2. Sensing the World: Feedback in Action
In this lesson, students will explore how sensors gather data. They will write code to display sensor readings on the bot’s screen and conduct experiments to see how different surfaces affect sensor performance. This hands-on activity will help them grasp the concept of response times and how sensors interact with the environment.
3. Mapping Obstacles: The Scan and Avoid
Students will use the distance sensor to program the bot to scan its environment for obstacles. They will learn to implement simple avoidance strategies based on sensor data, allowing the bot to navigate around obstacles effectively.
4. Enhancing Line Following: Dynamic Adjustments
Building on previous line-following lessons, students will refine their algorithms to adjust for different brightness levels and line widths. They’ll test their bots on various track designs to see how well they adapt to changes in the environment.
5. Automated Sorting Challenge – Sensitive or Not?
Students will use glue guns and other materials to design grocery robot for their robots. Students will build and code a robot to sort items by sensitivity and weight using motorized attachments and Web BLE inputs. They’ll learn adaptive sorting logic, practicing coding and teamwork as they create an automated system inspired by real-world warehousing. By exploring how conditions like weight and fragility affect sorting, students will see the practical applications of robotics in logistics and inventory management.
6. Programming with Loops – Interactive Calculator with Robotics
In this session, students will learn to use for
loops to create an interactive calculator with their robot. By coding prompts and utilizing Web BLE, they’ll build a program that takes user input to perform calculations and uses the robot’s display for feedback, including fun emojis. Students will also code the robot to move a distance based on the calculation’s result, reinforcing the concepts of repetition, conditional prompts, and practical applications of loops in programming.
7. Follow the Leader – Reactive Robotics
In this session, students program robots to follow a “leader” based on real-time distance readings, exploring sensor response times and the impact of delay in robotics. Through conditional coding, they’ll control their robot’s movements and emoji expressions based on proximity, and experiment with adaptive roles, allowing any robot to become the leader. This hands-on activity highlights flexibility and responsiveness in automated systems.

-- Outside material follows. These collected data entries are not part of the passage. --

First-principles data

gas-phase oxidative addition MoCp(CO)(NO) + H2 → MoH2Cp(CO)(NO) / r²SCAN-D4//ωB97X-D3(BJ) (ωB97X-V for some structures) (remark: the same calculation in ωB97M-V missed its lab check on transition metals' reaction enthalpies; a species has a lower, rearranged form; a species is a high-lying quintet, not what would really form) / reaction enthalpy at 298 K: 194.3 kJ/mol
first transition state in the aqueous cleavage of the Ge-Ge bond of GeH2F-GeH3 (a cluster model of germanium) by F⁻, 3 further explicit waters, etchant at 1 mol/L, direct path with no adduct; at this point: Ge-F forms, Ge-O forms and Ge-Ge breaks / B3LYP-D4/C-PCM / Ge-Ge distance (bond to the leaving group): 3.318 Å / magnitude of the imaginary frequency: 58 cm-1
monoclinic HfO2 (P21/c), interstitial H next to interstitial H, net spin 1 μB at charge +1 and 0 μB at charge 0, in a metastable form at charge +1 / HISS (remark: one charge is never the lowest (negative U); one vibration describes it poorly; the host also self-traps holes; such barriers missed their lab check, and real ones can be far lower) / classical capture barrier from the configuration-coordinate curves (hole capture at charge 0): 0.05 eV
electron-impact cracking of Hf(SiH3)Cl3 gas to Hf(SiH3)Cl2⁺ + Cl + 2e⁻ / CCSD(T)//ωB97X-D3(BJ) (remark: not checked against measurements) / thermochemical threshold energy at 0 K: 12.76 eV
bimolecular oxidative-addition reaction between Rh(CH2CHCH2)(CO)(g) and NH3(g) producing RhH(CH2CHCH2)(NH2)(CO)(g) / ωB97X-D3(BJ) / Hirshfeld charge on the Rh in the first reactant: 0.19 e / N-H distance (reacting bond in the second reactant): 1.01 Å / N-H Mayer bond order (reacting bond in the second reactant): 1.00 / Hirshfeld charge on the N in the second reactant: -0.33 e
clean copper (111) surface, reaction AlMe3 → C3H8Al* + H* (by C-H scission; AlMe3 = trimethylaluminium) at a full inhibitor layer of acetic acid (bound by AcOH → C2H3O2* + ½ H2; 6.7 per nm²), less one molecule per cell,, 1.48 nm² supercell, gas pressure 10 Pa / transition-state theory on optB88-vdW//r²SCAN+rVV10 (remark: not checked against measurements; assumes that the H is carried off; the inhibitors move aside, over an unknown barrier; with estimated vibrations) / log10 of the net rate per site in s⁻¹, ignoring competing reactions (150 °C): -6.7 / log10 of the net rate per site in s⁻¹, ignoring competing reactions (250 °C): -5.5 / log10 of the net rate per site in s⁻¹, ignoring competing reactions (350 °C): -4.6
CH3CH(CH3)NCHCHNC(CH2)CH3(ads) → CH3CH(CH3)NCHCNC(CH2)CH3(ads) + H(ads) on Ni-terminated δ-Ni2Si(100) (axes b < a < c) / RPBE//rev-vdW-DF2 (remark: not checked against measurements) / reaction energy (each species adsorbed separately): -0.32 eV
Σ39 (752)[-111] symmetric tilt grain boundary in bcc Mo / LAK + Landauer transport (remark: the same calculation in r2SCAN missed its lab check) / specific resistance: 0.842 fΩ m² / mean electron reflection probability: 49.0 % / Landauer conductance per area: 0.5819 ×10¹⁵ S/m²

8. Advanced Motor Control and Sensor-Based Data Analysis
In this session, students will learn to smooth robot movements using acceleration and explore real-time mapping through distance plotting. They’ll experiment with motor control, line sensing for color detection, and Web BLE plotting to visualize data, building a deeper understanding of robotics applications in environmental awareness and navigation.
9. Final Project: The Arena Challenge
Students will put all their learning together in a final project where their bots must navigate the arena they created, completing tasks like avoiding obstacles, following paths, and detecting treasures. They’ll present their designs and code, explaining their logic and the challenges they faced.
10. Showcase and Reflection: What We’ve Learned
In the final session, students will showcase their bots in a friendly competition, demonstrating their functionality in the arena. They will reflect on their learning journey, discussing the relationships between code, design, and robotic behavior.